* _Task details_: Repeat every entry, word for word, leaving no line out.

[Start of section]

DFT results

tetragonal BaSrCa₈ (space group P4/m) by PBE+D3(BJ) => mean density of states in a window of roughly ±0.4 eV centred on E_F 1.167 states/eV per atom
hexagonal Rb₃Cr₂Cl₉ (space group P6₃/mmc), Cr-site Re, 1 in 4 by r2SCAN+rVV10 => substitution energy E_sub 3.68 eV
cubic ZnTe (zinc telluride) (space group F4̄3m), (110) face, 13.1 Å film by PBE => E_vac − E_CBM 3.66 eV; vs measured: ZnTe (zincblende, F-43m): electron affinity 3.53 eV
orthorhombic In₂AlP₂Sb(100) surface (space group Imm2), 10.5 Å film by r2SCAN (remark: doubtful: it includes the strain energy of another functional's geometry) => surface energy per unit area 0.61 J m⁻²
tetragonal Sc₃InN₄(110) surface (space group P4/mmm), 11.4 Å film by HSE06+D3(BJ)-ATM => valence band maximum below the vacuum level 4.41 eV
Heusler MnCo₂Si(110) surface (space group Fm3̄m), 7.9 Å film by vdW-DF2 => theoretical energy gap 0.00 eV; vs measured: bulk MnCo2Si (full-Heusler, Fm-3m): band gap 0 eV (metallic, no gap)
rhombohedral CaMgS₂(112̄0) surface (space group R3̄m), 7.7 Å film by HSE06@PBE => valence band maximum below the vacuum level 5.47 eV
rhombohedral CoNi(101̄0) surface (space group R3̄m), 4.2 Å film by PBEsol => mean nearest-neighbour (NN) spacing 2.345 Å, slab thickness between the outermost nuclei 3.206 Å, minimum nearest-neighbour distance 2.324 Å
monoclinic gallium sesquiselenide by PBE0@PBE => theoretical lowest direct bandgap 2.668 eV; vs measured: band gap 1.98 eV (β, 300 K, electrical)
rhombohedral Ni₄TiSi₃ (space group R3) by r2SCAN => mean atomic volume 11.8 Å³/atom
Mn2CoNi (space group P4/mmm), (110) surface, 6.1 Å film by PBEsol => mean nearest-neighbour (NN) spacing 2.398 Å, slab thickness between the outermost nuclei 4.085 Å, minimum nearest-neighbour distance 2.320 Å
MoS₂ (moly disulfide), S-site Sb in a sheet, 12.5% Sb by LDA (remark: doubtful) => WF 5.40 eV
GeBi₂Te₄, neutral Ge vacancy in a sheet, under +1% of biaxial strain in its plane, 28-atom cell by PW91 => WF 5.29 eV
cubic AgCuNiSn (space group F4̄3m) by MACE-MPA-0 (machine-learned potential) => ΔH_f 0.01 eV/atom
rhombohedral germanium(II) telluride by PBE => mean atomic volume 28.1 Å³/atom; vs measured: GeTe (Fm-3m): volume 26.81 Å³/atom (diffraction)
rhombohedral Sc₃InGa₂N₆ (space group R3) by MACE-MPA-0 (machine-learned potential) => ΔH_f -0.99 eV/atom
3R-molybdenum(IV) selenide, nanosheet, 1 layer by LDA => direction-averaged hole mass m_h (harmonic mean) 0.664 m_0
monoclinic VCo₄Ni₃Si₄ (space group Pm), Ni-site Al (site 2 of 3), 1 in 6 by PW91 => mean density of states in a window of roughly ±0.4 eV centred on E_F 0.755 states/eV per atom
orthorhombic Al₃PSb₂(100) surface (space group Imm2), 10.5 Å film by LAK => valence band maximum below the vacuum level 5.34 eV
AuAlSe2 (space group Pmn21), sheet, 3 layers by HSE06@PBE (remark: doubtful) => valence band maximum below the vacuum level 5.52 eV
ZrO2 (space group P42/nmc) by PBE => theoretical energy gap 4.06 eV; vs measured: band gap 5.8 eV (tetragonal)
monoclinic Ta₂W₂GeSi₇ (space group Cm), neutral N in an interstitial position, 36-atom cell, from the pure elements by r2SCAN => E_f 1.99 eV
PdPtCd4Zn2 (space group Pmm2), neutral Cd vacancy (site 1 of 4), 32-atom cell by r2SCAN+rVV10 => mean density of states in a window of roughly ±0.4 eV centred on E_F 0.331 states/eV per atom
orthorhombic LiZnSb (lithium zinc antimonide) (space group Pmmn), Li-site Sr, under +0.5% of biaxial strain in the (100) plane, 1 in 8 by LAK (remark: doubtful: it includes the strain energy of another functional's geometry) => substitution energy E_sub -0.29 eV
ZrNI (space group R-3m), sheet, 2 layers by r2SCAN+rVV10 => direction-averaged hole mass m_h (harmonic mean) 0.493 m_0
orthorhombic Cs₂ZrPAs(010) surface (space group Immm), 5.3 Å film by RPBE (remark: doubtful: it includes the strain energy of another functional's geometry) => surface energy per unit area 0.16 J m⁻²
RuPdZnPb (space group P4mm), (110) surface, 4.6 Å film by rev-vdW-DF2 => WF 4.33 eV
InGa2PSb2 (space group Imm2), (010) surface, 4.3 Å film by PBE+D3 => E_vac − E_CBM 4.03 eV
triclinic K₂WO₄ (potassium orthotungstate) (space group P1̄), W-site Ta, 1 in 4 by r2SCAN => cell length a 6.181 Å, b lattice parameter 6.874 Å, unit-cell parameter c 7.581 Å, average distance from the dopant site to its 4 nearest neighbors 1.863 Å, relative change in volume per atom 1.078 %
trigonal Ca₂NH (dicalcium nitride hydride) (space group P3̄m1), (101̄0) face, 9.0 Å film by PBEsol => surface energy per unit area 0.85 J m⁻²
monoclinic Ni₂Cu₃ (space group C2/m) by PBEsol => mean density of states in a window of roughly ±0.2 eV centred on E_F 0.783 states/eV per atom
WMoS4 (space group Pmmn), sheet, 2 layers by LDA => E_vac − E_CBM 4.44 eV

[End of section]

* _Written solution_:
DFT results

tetragonal BaSrCa₈ (space group P4/m) by PBE+D3(BJ) => mean density of states in a window of roughly ±0.4 eV centred on E_F 1.167 states/eV per atom
hexagonal Rb₃Cr₂Cl₉ (space group P6₃/mmc), Cr-site Re, 1 in 4 by r2SCAN+rVV10 => substitution energy E_sub 3.68 eV
cubic ZnTe (zinc telluride) (space group F4̄3m), (110) face, 13.1 Å film by PBE => E_vac − E_CBM 3.66 eV; vs measured: ZnTe (zincblende, F-43m): electron affinity 3.53 eV
orthorhombic In₂AlP₂Sb(100) surface (space group Imm2), 10.5 Å film by r2SCAN (remark: doubtful: it includes the strain energy of another functional's geometry) => surface energy per unit area 0.61 J m⁻²
tetragonal Sc₃InN₄(110) surface (space group P4/mmm), 11.4 Å film by HSE06+D3(BJ)-ATM => valence band maximum below the vacuum level 4.41 eV
Heusler MnCo₂Si(110) surface (space group Fm3̄m), 7.9 Å film by vdW-DF2 => theoretical energy gap 0.00 eV; vs measured: bulk MnCo2Si (full-Heusler, Fm-3m): band gap 0 eV (metallic, no gap)
rhombohedral CaMgS₂(112̄0) surface (space group R3̄m), 7.7 Å film by HSE06@PBE => valence band maximum below the vacuum level 5.47 eV
rhombohedral CoNi(101̄0) surface (space group R3̄m), 4.2 Å film by PBEsol => mean nearest-neighbour (NN) spacing 2.345 Å, slab thickness between the outermost nuclei 3.206 Å, minimum nearest-neighbour distance 2.324 Å
monoclinic gallium sesquiselenide by PBE0@PBE => theoretical lowest direct bandgap 2.668 eV; vs measured: band gap 1.98 eV (β, 300 K, electrical)
rhombohedral Ni₄TiSi₃ (space group R3) by r2SCAN => mean atomic volume 11.8 Å³/atom
Mn2CoNi (space group P4/mmm), (110) surface, 6.1 Å film by PBEsol => mean nearest-neighbour (NN) spacing 2.398 Å, slab thickness between the outermost nuclei 4.085 Å, minimum nearest-neighbour distance 2.320 Å
MoS₂ (moly disulfide), S-site Sb in a sheet, 12.5% Sb by LDA (remark: doubtful) => WF 5.40 eV
GeBi₂Te₄, neutral Ge vacancy in a sheet, under +1% of biaxial strain in its plane, 28-atom cell by PW91 => WF 5.29 eV
cubic AgCuNiSn (space group F4̄3m) by MACE-MPA-0 (machine-learned potential) => ΔH_f 0.01 eV/atom
rhombohedral germanium(II) telluride by PBE => mean atomic volume 28.1 Å³/atom; vs measured: GeTe (Fm-3m): volume 26.81 Å³/atom (diffraction)
rhombohedral Sc₃InGa₂N₆ (space group R3) by MACE-MPA-0 (machine-learned potential) => ΔH_f -0.99 eV/atom
3R-molybdenum(IV) selenide, nanosheet, 1 layer by LDA => direction-averaged hole mass m_h (harmonic mean) 0.664 m_0
monoclinic VCo₄Ni₃Si₄ (space group Pm), Ni-site Al (site 2 of 3), 1 in 6 by PW91 => mean density of states in a window of roughly ±0.4 eV centred on E_F 0.755 states/eV per atom
orthorhombic Al₃PSb₂(100) surface (space group Imm2), 10.5 Å film by LAK => valence band maximum below the vacuum level 5.34 eV
AuAlSe2 (space group Pmn21), sheet, 3 layers by HSE06@PBE (remark: doubtful) => valence band maximum below the vacuum level 5.52 eV
ZrO2 (space group P42/nmc) by PBE => theoretical energy gap 4.06 eV; vs measured: band gap 5.8 eV (tetragonal)
monoclinic Ta₂W₂GeSi₇ (space group Cm), neutral N in an interstitial position, 36-atom cell, from the pure elements by r2SCAN => E_f 1.99 eV
PdPtCd4Zn2 (space group Pmm2), neutral Cd vacancy (site 1 of 4), 32-atom cell by r2SCAN+rVV10 => mean density of states in a window of roughly ±0.4 eV centred on E_F 0.331 states/eV per atom
orthorhombic LiZnSb (lithium zinc antimonide) (space group Pmmn), Li-site Sr, under +0.5% of biaxial strain in the (100) plane, 1 in 8 by LAK (remark: doubtful: it includes the strain energy of another functional's geometry) => substitution energy E_sub -0.29 eV
ZrNI (space group R-3m), sheet, 2 layers by r2SCAN+rVV10 => direction-averaged hole mass m_h (harmonic mean) 0.493 m_0
orthorhombic Cs₂ZrPAs(010) surface (space group Immm), 5.3 Å film by RPBE (remark: doubtful: it includes the strain energy of another functional's geometry) => surface energy per unit area 0.16 J m⁻²
RuPdZnPb (space group P4mm), (110) surface, 4.6 Å film by rev-vdW-DF2 => WF 4.33 eV
InGa2PSb2 (space group Imm2), (010) surface, 4.3 Å film by PBE+D3 => E_vac − E_CBM 4.03 eV
triclinic K₂WO₄ (potassium orthotungstate) (space group P1̄), W-site Ta, 1 in 4 by r2SCAN => cell length a 6.181 Å, b lattice parameter 6.874 Å, unit-cell parameter c 7.581 Å, average distance from the dopant site to its 4 nearest neighbors 1.863 Å, relative change in volume per atom 1.078 %
trigonal Ca₂NH (dicalcium nitride hydride) (space group P3̄m1), (101̄0) face, 9.0 Å film by PBEsol => surface energy per unit area 0.85 J m⁻²
monoclinic Ni₂Cu₃ (space group C2/m) by PBEsol => mean density of states in a window of roughly ±0.2 eV centred on E_F 0.783 states/eV per atom
WMoS4 (space group Pmmn), sheet, 2 layers by LDA => E_vac − E_CBM 4.44 eV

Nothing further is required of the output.